In this case, the complaint did not allege the FDCPA violations as predicates for the UCL cause of action. However, because we conclude the complaint adequately stated a claim under section 1692f(1) of the FDCPA and can be amended to state a claim under section 1692f(6) of the FDCPA, we conclude the complaint can also be amended to state a claim under the UCL and the court should permit Randall an opportunity to do so. (Candelore, supra, 19 Cal.App.5th at p. 1155.)

IV

DISPOSITION

The judgment is reversed and the matter is remanded to the superior court for further proceedings consistent with this opinion. Randall is awarded his appeal costs.

NARES, J. and GUERRERO, J., concurs.

[1] Further statutory references are to this title of the United States Code unless otherwise specified.

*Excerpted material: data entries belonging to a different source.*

Approximate values from a learned model for materials that may not exist (not first-principles results).

| Compound | Space group | System | Theory | Remark | Result |
|---|---|---|---|---|---|
| Ru3Ca in contact with a-Al2O3 | - | - | ML-DFT-r2SCAN | a learned potential made the glass | unrelaxed interfacial separation energy per unit area 2.00 J/m2 |
| a-Hf0.78Lu0.16La0.06Ox | - | - | ML-r²SCAN+rVV10 | a learned potential made the glass | Young modulus 138 GPa |
| hexagonal NiBaO3 | P63/mmc | - | ML-DFT-r2SCAN | - | G-modulus 41.6 GPa |
| triclinic GaCaAg3O4 | P-1 | - | ML-r²SCAN+U | - | heat of formation -1.40 eV/atom |
| Na2PtO2(011)/CuInSe2(110) | - | - | ML-r²SCAN+rVV10 | this method failed a lab check | work per unit area to separate the interface into two free surfaces 0.52 J/m2 |
| trigonal NbTi2O6 | P-31m | - | ML-DFT-r2SCAN | - | compression modulus 243 GPa |
| a-B0.58Sn0.32Mg0.1Ox | - | - | ML-DFT-r2SCAN | a learned potential made the glass | ε(0) 8.0 |
| GaAs0.6875P0.3125/Si0.5Ge0.5 on GaAs(001) | - | - | ML-HSE06 with spin–orbit coupling | this method failed a lab check | conduction band discontinuity ΔEc (positive if higher in Si0.5Ge0.5) -0.38 eV |
| Ga2AsP(112) [zincblende (110)]/Ca2GeO4(010) interface | - | - | ML-r²SCAN+rVV10 with HSE06 band edges | - | valence band discontinuity ΔEv (positive if higher in Ga2AsP) 3.23 eV |
| Cu6Sn5(110)/RbErS2(10-14) | - | - | ML-r²SCAN+rVV10 | this method failed a lab check | work per unit area to separate the interface into two free surfaces 0.75 J/m2 |
| tetragonal InBa3S4Br | I4/mcm | N_S defect | ML-r²SCAN+rVV10 with HSE06 band edges | further charges may be stable | acceptor ionization energy (-1/0) 1.61 eV |
| orthorhombic AlTi3N | Cmcm | - | ML-DFT-r2SCAN | - | room-temperature resistivity 27.2 μΩ cm |
| orthorhombic UCa3O6 | Cmc21 | - | ML-DFT-r2SCAN | - | compression modulus 94 GPa |
| Ca2Mg4Ti3O12 | Cmmm | (130) surface, from the bulk band edges | ML-DFT-HSE06 | - | ionization potential (IP) 6.18 eV |
| rhombohedral MgScAuP3C3Bi(0001) slab | R3 | - | ML-DFT-r2SCAN | - | surface formation energy 0.32 J/m2 |
| tetragonal InMg2AuS4 | I-42m | V_Au defect | ML-DD-RSH-CAM | further charges may be stable | acceptor ionization energy (-1/0) 0.64 eV |
| orthorhombic Sb4Se3S3 | Pmc21 | P_i defect | an ML model of the study of a defect (r²SCAN+rVV10, against HSE06's band edges) | further charges may be stable | mid-gap defect formation energy in the most favourable chemical-potential limit 0.88 eV |
| monoclinic Cd4Ti5C3 | C2/m | - | ML-DFT-r2SCAN | - | G-modulus 70 GPa |
| rhombohedral LaHICl | R3m | - | ML-r²SCAN+rVV10 | - | effective hole mass 2.02 m0 |
| RbNa2NbO4 | I-42m | (101) surface | ML-DFT-r2SCAN | - | ionization potential (IP) 4.74 eV |
| crystalline Pd3V in contact with a-ZrO2 | - | - | ML-DFT-r2SCAN | a learned potential made the glass; this method failed a lab check | effective work function 4.42 eV |
| LaMg3(111)/Th(100) | - | - | ML-r²SCAN+rVV10 | this method failed a lab check | work per unit area to separate the interface into two free surfaces 1.90 J/m2 |
| Sr0.5Pb0.5Zr0.5Hf0.5O3/BaxPb1−xTiO3 (x = 0.5) heterostructure, strained to BaSnO3 (001) | - | - | an ML model of a dielectric-dependent hybrid with spin–orbit coupling | this method failed a lab check | conduction band discontinuity ΔEc (positive if higher in Ba0.5Pb0.5TiO3) -1.84 eV |
| bcc Nb | - | isolated Y solute atom | ML-DFT-r2SCAN | - | heat of solution with respect to the pure elemental solute 1.49 eV |
| Al(100)/RbLaS2(0001) | - | - | ML-r²SCAN+rVV10 | this method failed a lab check | work per unit area to separate the interface into two free surfaces 0.23 J/m2 |
| Y(0001) coating on RuO2(101) | - | - | ML-r²SCAN+rVV10 | this method failed a lab check | reversible work per unit area to separate the interface into two free surfaces 5.43 J/m2 |
| cubic ZrO2(110)/Sb2Te3(0001) interface | - | - | ML-r²SCAN+rVV10 with HSE06 band edges | - | valence band discontinuity ΔEv (positive if higher in ZrO2) -1.84 eV |
| orthorhombic Sr3As4 | Fdd2 | O_As defect, under the most favorable growth conditions for the defect | ML-r²SCAN+rVV10 with HSE06 band edges | further charges may be stable | E_form (EF at midgap) 1.90 eV |
| orthorhombic Cs3Te8In3(013) slab | Immm | - | ML-r²SCAN+rVV10 | - | surface formation energy 0.30 J/m2 |
| orthorhombic Pt4Co2FeTi | Pmmm | neutral V_Fe defect, iron chemical potential at its upper limit | ML-DFT-r2SCAN | - | formation energy E_f 1.50 eV |
| Ni with Ti in solid solution (500 K) | - | - | ML-DFT-r2SCAN | - | ΔG_seg (bulk → GB) -0.41 eV |
| a-Al2Hf2O7 deposited on SiGe | - | - | ML-r²SCAN with hybrid band edges | a learned potential made the glass; this method failed a lab check | conduction band discontinuity ΔEc (positive if higher in Al2Hf2O7) 2.17 eV |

[2] Ditech had previously demurred to Randall’s original and first amended complaints. Both of the complaints asserted a UCL cause of action, but neither asserted an FDCPA cause of action. The record does not show the court ruled on Ditech’s demurrer to the original complaint, presumably because Randall filed the first amended complaint beforehand. The court sustained Ditech’s demurrer to the first amended complaint with leave to amend.